BIG DATA CONFERENCE
Vilnius and Online
Principal Solution Architect
DXC Technology, Denmark
Josef Habdank is an expert in designing advanced analytics platforms for large scale enterprises. He is currently working on two very distinct types of projects: extreme throughput systems for self-driving cars, and extreme complexity systems for enterprise data lake management. He is a long term champion of Apache Spark and other open source technologies, frequent speaker on large event such as Spark Summit.
Management of a Cloud Data Lake in Practice: How to Manage 1000s of ETLs Using Apache Spark
Nowadays the problem of speed of processing is seemingly solved. Unless you process tens of petabytes an off-the-shelf toolset will suffice for most of the problems. Currently, the main challenges in data lake systems are in the field of data governance:
- how do you make sure data is discoverable, reusable, up to date and of high quality?
- how to avoid huge technical debt when developing a massive number of complex data flows?
- how to guarantee that the project can scale despite having access to very scarce human resources and technical talent?

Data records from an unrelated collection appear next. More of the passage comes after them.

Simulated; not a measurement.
{"formula": "MnCo2", "space_group": "I4/mmm", "property": "orbital make-up of the electronic states", "method": {"name": "r²SCAN, with Löwdin's projections of the states", "program": "our DFT code", "known_error": "In our tests on 61 crystals, our DFT code and VASP agreed within 0.05 eV on a centre and 1 point on a share nine times in ten, but another choice of orbitals often changes a share by 10 to 60% of itself, and typically moves a centre by 0.1 eV, or by 0.3 for an early metal's d and 0.7 for a metal's p."}, "notes": ["Our DFT code projects the states on free atoms' orbitals, made orthogonal by Löwdin's method, and our own script averages over energy, so counts and shares are approximate.", "A shell's centre is the mean energy of the middle 80% of its filled states, over all its element's atoms, and its marks are the means around their 10% and 90% points. Its count includes its share of the bonds, so a formally empty shell has one too.", "Energies are from the Fermi level, and states are counted down to −12 eV. A shell may have gaps between its marks, so its centre is a mean and needn't be a level. Weight in a distant band can pull a mark far out, and the centre too.", "Densities of states are of both spins, and are converged to about 5%, except beside narrow peaks and in dips. Those at the Fermi level are averaged over about 0.1 eV, so beside a steep edge they take in its tail.", "The rest of the states lies in shells that aren't named, such as most elements' outer s, or in no orbital, as between the atoms. Most metals' empty p shells aren't projected on, so their neighbours' counts and shares take in part of that weight.", "The remaining notes are on the crystal's structure and ground state.", "r²SCAN puts the magnetic metals Cr, Fe and Co too low in energy beside many of their compounds, so one that has been made can seem unstable, most of all where that element is among its competing phases.", "r²SCAN can give a metal moments that are too large, or that the real one lacks, and can choose the wrong order.", "r²SCAN's large moments on Mn made several metals' volumes over 5% too large in our tests."], "caution": "The crystal's structure or ground state is in some doubt; see the notes after the results.", "values": {"filled_shells": {"Mn 3d": {"electrons_per_atom": 5.8, "centre_eV": -2.19, "lower_mark_eV": -4.4, "upper_mark_eV": -0.9}, "Co 3d": {"electrons_per_atom": 7.7, "centre_eV": -2.76, "lower_mark_eV": -4.7, "upper_mark_eV": -1.1}}, "states_at_the_fermi_level_per_eV_per_atom": 0.34, "mean_states_per_eV_per_atom_in_ranges_from_the_fermi_level": {"−1.5 to 0 eV": 1.18, "−0.3 to 0 eV": 0.45, "0 to 0.3 eV": 0.38, "0 to 1.5 eV": 0.7}, "shares_at_the_fermi_level_percent": {"Co 3d": 63, "Mn 3d": 17, "the rest": 19}, "states_at_the_fermi_level_per_eV_per_atom_of_its_element": {"Mn 3d": 0.17, "Co 3d": 0.32}}, "structure": {"cell": {"a": 2.853, "c": 8.674}, "sites": [["Mn", "2a", 0, 0, 0], ["Co", "4e", 0, 0, 0.3243]], "relaxed_in": "r²SCAN", "starting_structure": "a calculated one from the Alexandria database"}, "ground_state": {"method": "r²SCAN", "program": "our DFT code", "energy_above_hull_meV_per_atom": 13, "magnetic_order": "ferromagnetic"}, "notes_on_the_results": {"notes": ["Within 1.5 eV of the Fermi level the density of states, per eV and atom and averaged over about 0.1 eV, is highest (2.19) at −1.30 eV. It stays above half of that from −2.88 to −0.73 eV, which reaches beyond those 1.5 eV. Within 1.5 eV of the Fermi level it is lowest (0.33) at +0.05 eV.", "The remaining notes are on the crystal's structure and ground state.", "The crystal's relaxation moved far from the starting structure.", "The crystal's relaxation began in space group Immm with 3 atoms in the primitive cell, and ended within 0.03 Å of the higher symmetry of space group I4/mmm.", "The crystal lies 13 meV per atom above another structure of this formula, one from our own calculations in space group Cmmm."]}, "run_times": {"this_property": ["Our DFT code, r²SCAN single point with density of states (3 atoms, 13×13×13 k-mesh, 24×24×24 k-mesh for the density of states, spin-polarised): 18 s on 16 vCPUs (AMD EPYC)."]}}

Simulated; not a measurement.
{"formula": "SrPdSn3", "space_group": "I4mm", "property": "electric field gradients and quadrupole couplings", "method": {"name": "r²SCAN", "program": "dft", "known_error": "In our tests on 74 crystals, 83 quadrupole couplings of various elements lay typically 10% from the measured ones, and within 25% four times in five, though small ones can be far off."}, "notes": ["The gradients are for atoms at rest. Vzz is the tensor's principal value of largest size. A coupling is the size of eQVzz/h, for the isotope's tabulated quadrupole moment Q (Stone, IAEA, INDC(NDS)-0833, 2021). A site's number counts its element's sites in the structure's order.", "Spin–orbit coupling is left out, which can move the gradients at and beside Sn. In our tests it moved some heavy elements' by next to nothing, and Bi's in Bi₂Se₃ by over half."], "caution": "Some of these results are doubtful; see the notes after them.", "values": {"sites": {"Sr": {"Vzz_1e21_V_per_m2": 1.53, "asymmetry": 0.0, "Vzz_axis": "along c", "isotope": "87Sr", "quadrupole_coupling_size_MHz": 11.3, "highest_NQR_line_MHz": 1.88}, "Pd": {"Vzz_1e21_V_per_m2": null}, "Sn1": {"Vzz_1e21_V_per_m2": -9.63, "asymmetry": 0.0}, "Sn2": {"Vzz_1e21_V_per_m2": 16.4, "asymmetry": 0.14}}}, "structure": {"cell": {"a": 4.831, "c": 11.287}, "sites": [["Sr", "2a", 0, 0, 0], ["Pd", "2a", 0, 0, 0.3533], ["Sn", "2a", 0, 0, 0.5847], ["Sn", "4b", 0, 0.5, 0.2497]], "relaxed_in": "r²SCAN", "starting_structure": "a measured one from the Crystallography Open Database"}, "ground_state": {"method": "r²SCAN", "program": "dft", "energy_above_hull_meV_per_atom": 0, "magnetic_order": "none"}, "notes_on_the_results": {"notes": ["In 10²¹ V/m², Vzz comes out as −2.37 (asymmetry 0.00) at Pd. That isn't given as a value, since it's what is left of large parts that cancel, on which our codes have disagreed.", "At Sn1 and Sn2, a coarser mesh of k-points may change the gradient by up to a quarter, or by 0.04 × 10²¹ V/m² where it is small."]}, "run_times": {"this_property": ["r²SCAN single point with electric field gradients, 2 runs (5 atoms): 23 s (1,600 k-points) and 39 s (3,200 k-points) on 4 vCPUs (AMD EPYC)."]}}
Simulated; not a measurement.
{"formula": "PbS", "space_group": "I4/mmm", "property": "band gap under pressure", "method": {"name": "r²SCAN+rVV10, from cells of slightly less and more volume with the shape and atoms relaxed, at 0 K", "program": "dft", "known_error": "In our tests of r²SCAN on nine mostly stiff crystals without moments, the gap's dE/d ln V was on average 1.0 eV from the measured one and its dE/dP 7 meV per GPa, though a soft crystal's error per GPa can be many times that."}, "notes": ["Its molecules, chains or layers are only weakly bound to one another, so the modulus, and any slope per GPa, is rough.", "The slopes leave out spin–orbit coupling, which can change them.", "The remaining notes are on the crystal's structure and ground state.", "With spin–orbit coupling a gap in r²SCAN+rVV10 is usually too narrow, so it needn't be nearer the real one than the gap without."], "caution": "Some of these results are doubtful; see the notes after them.", "structure": {"cell": {"a": 4.184, "c": 13.014}, "sites": [["Pb", "4e", 0, 0, 0.1404], ["S", "4e", 0, 0, 0.3455]], "relaxed_in": "r²SCAN+rVV10", "starting_structure": "a calculated one from the Alexandria database"}, "values": {"gap_slope_with_pressure_meV_per_GPa": -152, "gap_slope_with_log_volume_eV": 3.82, "least_direct_gap_slope_with_log_volume_eV": null, "hydrostatic_bulk_modulus_GPa": 25.1}, "measured": ["Measured on PbS (phase not stated): bulk modulus 62.1 GPa (293 K, cubic, from single-crystal elastic constants).", "Measured on PbS (Fm-3m): bulk modulus 52.9 GPa.", "Measured on PbS (Fm-3m): pressure slope of the gap -91 meV/GPa (295 K, direct gap, optical absorption edge).", "Measured on PbS (Fm-3m): pressure slope of the gap -91.5 meV/GPa (conduction minimum at L)."], "ground_state": {"method": "r²SCAN+rVV10", "program": "dft", "energy_above_hull_meV_per_atom": 78, "band_gap_eV": 0.79, "band_gap_with_spin_orbit_eV": 0.67, "magnetic_order": "none"}, "notes_on_the_results": {"notes": ["With 2% less and more volume (steps of 0.02 in ln V), and the shape and atoms relaxed, the pressure changes by +0.56 and −0.45 GPa, which is a bulk modulus of 25.1 GPa. Each 1% of volume changes a by 0.16% and c by 0.67%.", "The r²SCAN+rVV10 gap changes by −74 meV when squeezed and by +79 meV when stretched, so dE/d ln V is 3.82 eV and dE/dP is −152.2 meV per GPa.", "The least direct gap changes by −72 meV when squeezed and by −1 meV when stretched. Those make no single slope. The squeezed side alone gives a dE/d ln V of 3.62 eV and the stretched side −0.04, and neither counts as a result.", "In this method a strain lowers the structure's energy, so it is mechanically unstable, and these results are for it with its symmetry kept.", "The remaining notes are on the crystal's structure and ground state.", "The crystal lies 78 meV per atom above another structure of this formula, a measured one (COD 9013402) in space group Fm-3m.", "Spin–orbit coupling narrows the gap in r²SCAN+rVV10 little, if at all. In our tests on such compounds of Pb, Bi or Po, that gap was typically 20 to 30% narrower than HSE06's, which may itself be too wide."]}, "run_times": {"this_property": ["r²SCAN+rVV10 relaxation in a fixed cell, 5 runs (4 atoms, 400 k-points): from 7 s (1 step) to 13 s (4 steps) on 4 vCPUs (Intel Xeon), summing to 52 s.", "r²SCAN+rVV10 single point with band energies, 3 runs (4 atoms, 243 k-points, bands at 42 k-points): 6 s each on 4 vCPUs (Intel Xeon), summing to 18 s.", "Together these used 4.7 vCPU-minutes."]}}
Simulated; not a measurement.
{"formula": "Hf4RhAl", "space_group": "I422", "property": "Bader charges", "method": {"name": "r²SCAN, with Bader's analysis of the density", "program": "our DFT code", "known_error": "In our tests on over 100 crystals, our DFT code's and VASP's mean charges of an element differed by 0.01 e in the median, and by about 0.3 e at most, in perchlorates, where our DFT code's match a calculation with all the electrons."}, "notes": ["A Bader charge is not an oxidation state: in a salt it's usually smaller, and in an alloy it also counts how the atoms share the space.", "Our own script averages the atoms' charges, and gives any maximum of the density on a bond between two like atoms of a non-metal or metalloid to those atoms.", "Electrons between the atoms, as in an electride, count as an atom's unless the density has a maximum there.", "The values leave out spin–orbit coupling."], "structure": {"cell": {"a": 6.663, "c": 5.275}, "sites": [["Hf", "8j", 0.3419, 0.8419, 0.25], ["Rh", "2a", 0, 0, 0], ["Al", "2b", 0, 0, 0.5]], "relaxed_in": "r²SCAN", "starting_structure": "a calculated one from the Alexandria database"}, "values": {"mean_charges_e": {"Hf": 0.77, "Rh": -2.43, "Al": -0.65}, "mean_basin_volumes_Å3": {"Hf": 18.7, "Rh": 25.0, "Al": 17.3}}, "ground_state": {"method": "r²SCAN", "program": "our DFT code", "energy_above_hull_meV_per_atom": 63, "magnetic_order": "none"}, "run_times": {"this_property": ["Our DFT code, r²SCAN single point with Bader charges (6 atoms, 768 k-points): 19 s on 4 vCPUs (AMD EPYC)."]}}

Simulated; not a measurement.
{"formula": "Ba2Ag2ZnO2Se2", "space_group": "Cmce", "property": "effective masses", "method": {"name": "r²SCAN without spin–orbit coupling or phonons, as the bare bands' conductivity masses, averaged over each edge's carriers at 300 K", "program": "The DFT code and BoltzTraP2 26.3.1", "known_error": "In our tests against HSE06 with spin–orbit coupling, r²SCAN's mean masses were 8% off for the electrons of 12 semiconductors and 13% off for the holes of nine, which were mostly too light."}, "notes": ["A carrier's mass is the harmonic mean over directions.", "The distance to the next band is the least at one k-point, among the states within 0.1 eV of the edge.", "The remaining notes are on the crystal's structure and ground state.", "r²SCAN puts Cu's and Ag's filled d levels too high, so such a compound's gap is typically 0.6 to 1.1 eV too narrow, and can close."], "structure": {"cell": {"a": 20.159, "b": 6.063, "c": 6.063}, "sites": [["Ag", "8e", 0.25, 0.2476, 0.25], ["Ba", "8d", 0.4131, 0, 0], ["Zn", "4a", 0, 0, 0], ["O", "8f", 0, 0.2156, 0.2156], ["Se", "8d", 0.163, 0, 0]], "relaxed_in": "r²SCAN", "starting_structure": "a calculated one from the Materials Project"}, "values": {"electron_mass_mₑ": 0.3, "electron_masses_by_direction_mₑ": {"along c": 0.29, "along b": 0.29, "along a": 0.31}, "electron_density_of_states_mass_mₑ": 0.28, "effective_density_of_conduction_states_at_300_K_per_cm3": 3.8e+18, "conduction_bottom_at": "Γ", "distance_to_the_next_conduction_band_eV": 1.16, "hole_mass_mₑ": 0.94, "hole_masses_by_direction_mₑ": {"along c": 0.65, "along b": 0.66, "along a": 6.9}, "hole_density_of_states_mass_mₑ": 2.2, "effective_density_of_valence_states_at_300_K_per_cm3": 8e+19, "valence_top_at": "Γ", "distance_to_the_next_valence_band_eV": 0.0}, "ground_state": {"method": "r²SCAN", "program": "dft", "energy_above_hull_meV_per_atom": 21, "magnetic_order": "none"}, "notes_on_the_results": {"notes": ["Two bands meet at the valence top."]}, "run_times": {"this_property": ["r²SCAN single point with band energies, 6 runs (18 atoms, 36 k-points): from 12 s (bands at 40 k-points) to 33 s (bands at 320 k-points) on 16 vCPUs (AMD EPYC), summing to 2.3 min.", "BoltzTraP2, band interpolation and Boltzmann transport (18 atoms, 4 bands, 532 irreducible k-points): 17 s on 4 vCPUs (Intel Xeon).", "Together these used 38 vCPU-minutes."]}}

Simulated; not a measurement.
{"formula": "AgTi2Se4", "space_group": "P2/m", "property": "magnetic moments under pressure", "method": {"name": "r²SCAN, from cells of slightly less and more volume with the shape and atoms relaxed, at 0 K", "program": "dft", "known_error": "In our tests of r²SCAN on three strongly magnetic metals, the net moment's fall with pressure was within 12% of the measured one in two of them, but three times too small in YFe₂, and in 29 crystals whose d ln m/d ln V was 1 or more, another meta-GGA found no magnetic order in half, and typically differed by a factor of two in the rest."}, "notes": ["The remaining notes are on the crystal's structure and ground state.", "Without a U, r²SCAN can turn an insulating sulfide or selenide with moments into a metal, as r²SCAN did GaV₄S₈ in our tests, though most such metals had no gap in HSE06 either."], "caution": "The crystal's structure or ground state is in some doubt; see the notes after the results.", "structure": {"cell": {"a": 6.283, "b": 3.646, "c": 6.702, "beta": 91.49}, "sites": [["Ag", "1a", 0, 0, 0], ["Ti", "1c", 0, 0, 0.5], ["Ti", "1h", 0.5, 0.5, 0.5], ["Se", "2m", 0.3323, 0, 0.276], ["Se", "2n", 0.1764, 0.5, 0.7266]], "relaxed_in": "r²SCAN", "starting_structure": "a calculated one from the Alexandria database"}, "values": {"log_moment_slope_with_log_volume": 0.9, "hydrostatic_bulk_modulus_GPa": 52.4}, "ground_state": {"method": "r²SCAN", "program": "dft", "energy_above_hull_meV_per_atom": 44, "magnetic_order": "antiferromagnetic", "kind_of_order_is_decided_in_this_method": false}, "notes_on_the_results": {"notes": ["With 2% less and more volume (steps of 0.02 in ln V), and the shape and atoms relaxed, in the same magnetic order, the pressure changes by +1.10 and −0.99 GPa, which is a bulk modulus of 52.4 GPa. Each 1% of volume changes a by 0.24%, b by 0.22% and c by 0.55%, and the angles too.", "The integral of the spin density's size, which is 0.19 μB per atom, changes by −1.93% when squeezed and by +1.69% when stretched, so d ln m/d ln V is 0.90.", "The remaining notes are on the crystal's structure and ground state.", "The magnetic order is undecided, since the lowest states are too close to rank with confidence. DFT often gives a metal weak moments that the real one lacks, so this one's may not be real."]}, "run_times": {"this_property": ["r²SCAN relaxation in a fixed cell, 7 runs (28 atoms, 150 k-points, spin-polarised): from 2.2 min (3 steps) to 8.1 min (4 steps) on 16 vCPUs, summing to 35 min."]}}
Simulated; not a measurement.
{"formula": "Tl2Te3O7", "space_group": "P-1", "property": "spin–orbit splittings at the band edges", "method": {"name": "r²SCAN with spin–orbit coupling", "program": "dft", "known_error": "In our tests on 11 semiconductors with no atom heavier than tellurium, r²SCAN's split-off energies were typically 5% under the measured ones (in Carrier and Wei, arXiv:cond-mat/0403409), while its gaps are usually too narrow, and its spin splittings have had only one test against measurement (Sakano et al., arXiv:1205.3005)."}, "notes": ["The bands, and so the gap, were made self-consistent with spin–orbit coupling, with no atom moved.", "The crystal has an inversion, which with time reversal keeps every level twofold, so no band's spins are split.", "Coordinates of k are in the reciprocal axes of the conventional cell.", "The remaining notes are on the crystal's structure and ground state.", "The gap in r²SCAN is typically 20 to 30% too narrow, by our tests."], "values": {"r²SCAN_gap_without_the_coupling_eV": 3.09, "r²SCAN_gap_with_the_coupling_eV": 3.0, "valence_top_at": "near k = (0.34, 0.3, 0.16)", "conduction_bottom_at": "zone-boundary point k = (0.5, 0, 0)", "valence_spin_splitting_meV": 0, "valence_spin_splitting_coefficient_α_eV_Å": 0, "conduction_spin_splitting_meV": 0, "conduction_spin_splitting_coefficient_α_eV_Å": 0}, "structure": {"cell": {"a": 6.881, "b": 7.507, "c": 10.036, "alpha": 92.34, "beta": 108.75, "gamma": 113.09}, "sites": [["Tl", "2i", 0.1132, 0.3522, 0.1719], ["Tl", "2i", 0.2964, 0.5448, 0.5661], ["Te", "2i", 0.1309, 0.8529, 0.232], ["Te", "2i", 0.264, 0.0134, 0.6638], ["Te", "2i", 0.4882, 0.7104, 0.9843], ["O", "2i", 0.0517, 0.9691, 0.3669], ["O", "2i", 0.1081, 0.7431, 0.6294], ["O", "2i", 0.1544, 0.647, 0.32], ["O", "2i", 0.2354, 0.6543, 0.032], ["O", "2i", 0.3242, 0.0334, 0.8673], ["O", "2i", 0.349, 0.4009, 0.8782], ["O", "2i", 0.4428, 0.0379, 0.3097]], "relaxed_in": "r²SCAN", "starting_structure": "a calculated one from the Materials Project"}, "ground_state": {"method": "r²SCAN", "program": "dft", "energy_above_hull_meV_per_atom": 0, "magnetic_order": "none"}, "notes_on_the_results": {"notes": ["Without the coupling, neither edge is a threefold level that lies clear of the other bands, so no split-off energy is given."]}, "run_times": {"this_property": ["r²SCAN+SOC single point with band energies (24 atoms, 24 k-points, with a search for the band edges over many further k-points): 40 s on 16 vCPUs (AMD EPYC)."]}}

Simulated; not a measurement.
{"formula": "FrDyCdSe3", "space_group": "Cmcm", "property": "band gap", "method": {"name": "HSE06, without phonons or spin–orbit coupling, but for the values that name the coupling", "program": "our DFT code", "known_error": "In our tests on six semiconductors with 4f electrons in the core, HSE06's gap was narrower than the measured one, mostly an edge of absorption, by 0.35 eV on average and by up to 0.6."}, "notes": ["Real 4f levels can lie within the gap, and absorb light below it.", "The remaining notes are on the crystal's structure and ground state.", "Nearly all the compounds of Fr from which the hull is built are copies of like elements' compounds, so a missing competing phase is likelier than usual.", "Dy is calculated as trivalent, with its 4f electrons held in the core, so their moment and levels are left out. Its PAW file is pslibrary's, regenerated with an added f projector that was set by agreement with VASP.", "The ground state's values with spin–orbit coupling are our DFT code's without it, plus the changes that VASP finds in r²SCAN, since our DFT code can't add it with our PAW files that hold 4f electrons in the core."], "caution": "The crystal's structure or ground state is in some doubt; see the notes after the results.", "values": {"band_gap_eV": 2.96, "gap_type": "direct", "valence_top_at": "Γ", "conduction_bottom_at": "Γ", "least_direct_gap_eV": 2.96, "band_gap_with_spin_orbit_eV": 2.83, "least_direct_gap_with_spin_orbit_eV": 2.83}, "structure": {"cell": {"a": 4.243, "b": 16.15, "c": 11.078}, "sites": [["Fr", "4c", 0, 0.2574, 0.25], ["Dy", "4a", 0, 0, 0], ["Cd", "4c", 0, 0.5431, 0.25], ["Se", "4c", 0, 0.9428, 0.25], ["Se", "8f", 0, 0.3817, 0.5432]], "relaxed_in": "r²SCAN+rVV10", "starting_structure": "a guess, made by putting other elements into another crystal's structure, with its cell estimated from like compounds, by learned potentials and a fit to DFT's volumes"}, "ground_state": {"method": "r²SCAN+rVV10", "program": "our DFT code", "energy_above_hull_meV_per_atom": 0, "band_gap_eV": 2.53, "band_gap_with_spin_orbit_eV": 2.4, "magnetic_order_without_4f_moments": "none"}, "notes_on_the_results": {"notes": ["The gap with spin–orbit coupling is HSE06's, less the 0.13 eV that the coupling takes from the gap in VASP's r²SCAN on this structure. That is only an estimate, and may be too wide, since VASP's band edges weren't searched for. The least direct gap with it is estimated in the same way. The coupling can't be added in our DFT code, since our PAW files with 4f electrons in the core are only scalar-relativistic.", "The remaining notes are on the crystal's structure and ground state.", "The ground state's band edges weren't searched for again with spin–orbit coupling, so its gap with that may be too wide."]}, "run_times": {"this_property": ["Our DFT code, HSE06 single point with band energies (12 atoms, 24 k-points, bands at 3 k-points): 95 s on 32 vCPUs (AMD EPYC)."]}}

The goal of this talk is to showcase how to design a data lake management system scalable in all the broadest meaning of the word: that is not only scales with the growth of the data, but as well that it scales with the growth of the complexity of the whole enterprise. The talk will outline the business reasoning, key design principles as well as technical solution. Expect some (but not too much) nerdy details related to Apache Spark implementation.